Thursday, May 10, 2007

Quote of the Day

The greatest enemy of hunger for God is not poison but apple pie. It is not the banquet of the wicked that dulls our appetite for heaven, but endless nibbling at the table of the world. It is not the X-rated video, but the prime-time dribble of triviality we drink in every night. For all the ill that Satan can do, when God describes what keeps us from the banquet table of his love, it is a piece of land, a yoke of oxen, and a wife (Luke 14:18-20). The greatest adversary of love to God is not his enemies but his gifts. And the most deadly appetites are not for the poison of evil, but for the simple pleasures of earth. For when these replace an
appetite for God himself, the idolatry is scarcely recognizable, and almost incurable. John Piper
How many people do I know right now, today, whose idolatry is hardly recognized and nearly incurable?
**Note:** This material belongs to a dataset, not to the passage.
Calculated properties

r2SCAN+rVV10 gives Ag3Bi8S13 (C2/m) a minimum Ag–S interatomic distance of 2.52 Å and a minimum Bi–S interatomic distance of 2.61 Å.

r2SCAN+U gives RbFeAs2O7 (P-1) a per-atom electron population of the occupied As(4p) states of 1.2, an As 4p-band center vs. VBM (occupied states) of -4.66 eV, a per-atom electron population of the occupied O(2p) states of 5.0 and an O 2p-band center vs. VBM (occupied states) of -2.33 eV.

Too many. Hence, my subtitle: Pity the person who has never gotten around to living for eternity. I truly do pity those around me who really have no idea what they're missing, and won't until they find themselves willing to lose all that they might gain Christ. I found these riches early on, and I STILL find my appetite for God dulled by a piece of land, a yoke of oxen, or a computer. But there's a picture in my head that God placed there the first time I entered a church again after 18 years of atheism of a hound dog chasing a rabbit with all the single-minded zeal and abandon that only a hound dog hot on the scent can exhibit. It's that kind of energy with which I desire to follow after God.
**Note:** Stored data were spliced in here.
## RbMnVBr6 in P312, neutral Br vacancy, 27-atom cell
r²SCAN results
mean outward NN displacement Δr around the defect: 0.410 Å
largest host-atom relaxation distance: 0.453 Å

## MgLa2Cu3Zn4 in P-4m2, Cu_Zn× (site 3 of 3), relative to the pure elements, supercell of 30 atoms
LDA results
remark: doubtful: it includes the strain energy of another functional's geometry
E_form: 0.3 eV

But what things were gain to me,
those I counted loss for Christ.

Yea doubtless, and I count all things but loss
for the excellency of the knowledge of Christ Jesus my Lord:
for whom I have suffered the loss of all things,
and do count them but dung,
that I may win Christ,

And be found in him, not having mine own righteousness,
which is of the law, but that which is through the faith of Christ,
the righteousness which is of God by faith:

That I may know him, and the power of his resurrection,
and the fellowship of his sufferings,
being made conformable unto his death;

If by any means I might attain
unto the resurrection of the dead.

Not as though I had already attained,
either were already perfect: but I follow after,
if that I may apprehend that for which also
I am apprehended of Christ Jesus.

Brethren, I count not myself to have apprehended:
but this one thing I do,
forgetting those things which are behind,
and reaching forth unto those things which are before,

I press toward the mark for the prize
of the high calling of God in Christ Jesus.